A Project of the Coast Guard Aviation Association

1966 – Air Station Detroit Michigan Established

cgas detroit dolphin - 1966: Air Station Detroit Michigan Established
HH-65C “Dolphin” helicopter from Air Station Detroit over the Detroit River with the Renaissance
Center and downtown Detroit in the background.

Commissioned in June 1966, Coast Guard Air Station Detroit is located twenty miles north of Detroit on Selfridge Air National Guard Base, Michigan. Air Station personnel first occupied an excess Air Force hangar until construction on the current facility could be completed in July of 1967. Two years later, the hangar was dedicated in memory of LT Jack C. RITTICHIER, an exchange pilot with the Air Force 37th ARRS Jolly Green Giants during the Vietnam conflict.

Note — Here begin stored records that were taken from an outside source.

Compound	Symmetry	Case	Theory	Remark	Result
RhLaGe2	Cmcm, no. 63	-	ML-DFT-r2SCAN	-	bulk modulus 107 GPa
Sn5Sb6	R-3m, no. 166	-	ML-DFT-r2SCAN	-	formation energy 0.04 eV/atom
amorphous Al0.6P0.3Si0.1O1.85	-	-	ML-r²SCAN+rVV10	a learned potential made the glass	density 2.69 g/cm³
2L-TaRhTe4	-	-	ML-r²SCAN+rVV10	this method failed a lab check	work of separation 0.356 J/m²
SnAl6Ba2Te12	C2, no. 5	-	ML-r²SCAN and r²SCAN+rVV10	-	static dielectric constant 15.1
PbC4O10	Pnnm	-	ML-r²SCAN+rVV10	-	bulk modulus 28.5 GPa
VCs3O6	C2/m, no. 12	-	ML-r²SCAN+U and HSE06	-	static dielectric constant 8.1
Sc2Te7P2O22	C222	-	ML-DFT-r2SCAN	-	formation energy -1.76 eV/atom
Pd(100) (Fm-3m) deposited on Ge(100) (Fd-3m)	-	-	ML-r²SCAN+rVV10 with HSE06 band edges	this method failed a lab check	electron barrier 0.65 eV
MgHg3S4	I-42m, no. 121	-	ML-G0W0 with spin-orbit coupling	-	estimated band gap 1.38 eV
amorphous La60Si35Y5 oxynitride with 27% N	-	-	ML-DFT-r2SCAN	a learned potential made the glass	formation energy -2.88 eV/atom
Cs2MgF6	I4/mmm	(213) surface, from the bulk band edges	ML-DFT-r2SCAN	-	ionization energy 8.16 eV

LT RITTICHIER, an Air Station plank owner, was killed in action when his HH-3F helicopter was shot down while attempting to rescue a fellow aviator on 9 June 1968. Rittichier was awarded the Silver Star, three Distinguished Flying Crosses, three Air Medals and the Purple Heart posthumously.  His remains were not recovered for 37 years and when they were he was interred in Arlington National Cemetery on Coast Guard Hill.

The original complement of ten officers and twenty-nine enlisted people, equipped with three Sikorsky HH-52A Seaguard amphibious helicopters, quickly became an integral part of the Coast Guard’s National Search and Rescue (SAR) effort and the aviation hub for the Ninth Coast Guard District, headquartered in Cleveland, Ohio. Since it’s commissioning, the unit’s prime area of responsibility has been the maritime environment of the Eastern Great Lakes Region. This area has over one thousand miles of shoreline and encompasses: Lakes Ontario, Erie, St. Clair, and Lake Huron south of the 44th parallel. In SAR emergencies these boundaries are not recognized, and assistance is rendered to any person in peril, regardless of location.

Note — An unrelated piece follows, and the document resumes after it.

According to ML-r2SCAN, intermetallic Ba2Zn4Al3Sn (P-4m2, no. 115) has a S-wave velocity VS of 2.37 km s⁻¹.

According to ML-HSE06, Ca3C3O8(OH)2 (P-1) has a predicted smallest direct gap of 6.73 eV.

At the ML-r2SCAN with HSE06 band edges level, a Pt-on-Zn antisite (Pt_Zn) in strontium zinc platinum oxide (Sr3ZnPtO6) (R-3c, no. 167) (at the chemical potential limit most favorable to the defect) (remark: further charges may be stable) shows a formation energy in the 0 charge state with the Fermi level at the valence band maximum of 0.67 eV.

At the ML-r2SCAN level, intermetallic LaMnAl4 (Pmma, no. 51) shows an average interband dielectric loss factor ε″ over the 800–2500 nm band of 35.3.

The Air Station supports and works with, 30 Coast Guard shore units, five cutters, as well as other federal, state, local, and Canadian government agencies. There are two distinct SAR seasons: Winter with the popular ice fishing activities and summer with the largest concentration of boaters per square mile in the world. During this period the Muskegon Air Facility is operational.

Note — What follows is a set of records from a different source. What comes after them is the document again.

KZn₄B₃O₉ (P2/c), (101̄) surface plane
functional: ML-r2SCAN
surface energy σ: 0.68 J m⁻²

Ni₃Cu₉Te₈Se₄ (P3m1)
functional: ML-r2SCAN+rVV10
predicted energy band gap: 0.00 eV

According to ML-r2SCAN, the (010) surface of monoclinic RbBiO₂ (C2/c) (from the bulk band edges) has an ionization energy of 3.74 eV.
At the ML-HSE06 level, the (010) surface of monoclinic As₂O₃ (P2₁/c) (from the bulk band edges) shows an ionization energy of 6.60 eV.
According to ML-HSE06, the (100) surface of triclinic La₆ReI₁₀ (P1̄) (from the bulk band edges) has an ionization energy of 4.19 eV.
At the ML-HSE06 level, the (001) surface of monoclinic AgCr₅Se₈ (P2₁/m) (from the bulk band edges) shows an ionization energy of 4.80 eV.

Properties predicted by machine learning for real and hypothetical materials:

formula & space group & theory & predicted band gap E$_{g}$ [eV] \\
\hline
ScAg2BiO4 & R-3m & ML-TASK & 2.1 \\
In$_{36}$MnSe$_{17}$Te$_{18}$ & #156 & ML-r2SCAN+rVV10 & 0.7 \\
orthorhombic NpInPbBr$_{3}$F$_{3}$ & Fdd2, No. 43 & ML-r2SCAN+U & 2.3 \\
SrCa2P4 & Cccm & ML-PBEsol & 0.1 \\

Twenty-seven officers and 72 enlisted personnel, equipped with five HH-65C Dolphin helicopters maintain a 24-hour Search and Rescue (SAR) and Law Enforcement (LE) alert. The HH-65 Dolphins are sophisticated SAR helicopters, fully IFR capable. Detroit averages over 320 SAR/LE missions annually that save an average of more than thirty lives and provide assistance to over two hundred others. Air Station Detroit has received two Coast Guard Meritorious Unit Commendations

In addition to SAR and LE missions, Air Station Detroit conducts flights in support of domestic icebreaking operations, Marine Environmental Protection or MEP, and mission support for over two hundred local, state, and federal agencies. The most visible of these missions include response to flooding on the Mississippi and Ohio Rivers. Ship-board deployments combating illegal drug/migrant activities in the Florida Straits and Windward Pass and crew augmentation for the Rotary Wing Air Intercept Missions charged with airspace security of the National Capital Region and a variety of other high profile security events are also part of Air Station Detroit’s responsibilities.

Shipboard operations are self deployments using a Detroit helicopter. The deployment is via Miami where TACON is then shifted to a cutter. The deployment may be entirely on the cutter or in combination with land based facilities.  The National Capital Region deployment is a 16 day TAD assignment, crew only, to supplement the Rotary Wing Intercept operations out of Reagan Airport serving Washington DC.

The unit’s multi-mission capability plays a crucial role in public safety, navigability of waterways, pollution prevention, and compliance with Federal laws, and exemplifies the Coast Guard’s motto: “Semper Paratus” (Always Ready). Flying approximately 3200 hours annually, the station aircrews have enabled the unit to amass an unprecedented record of over 60,000 accident-free flight hours.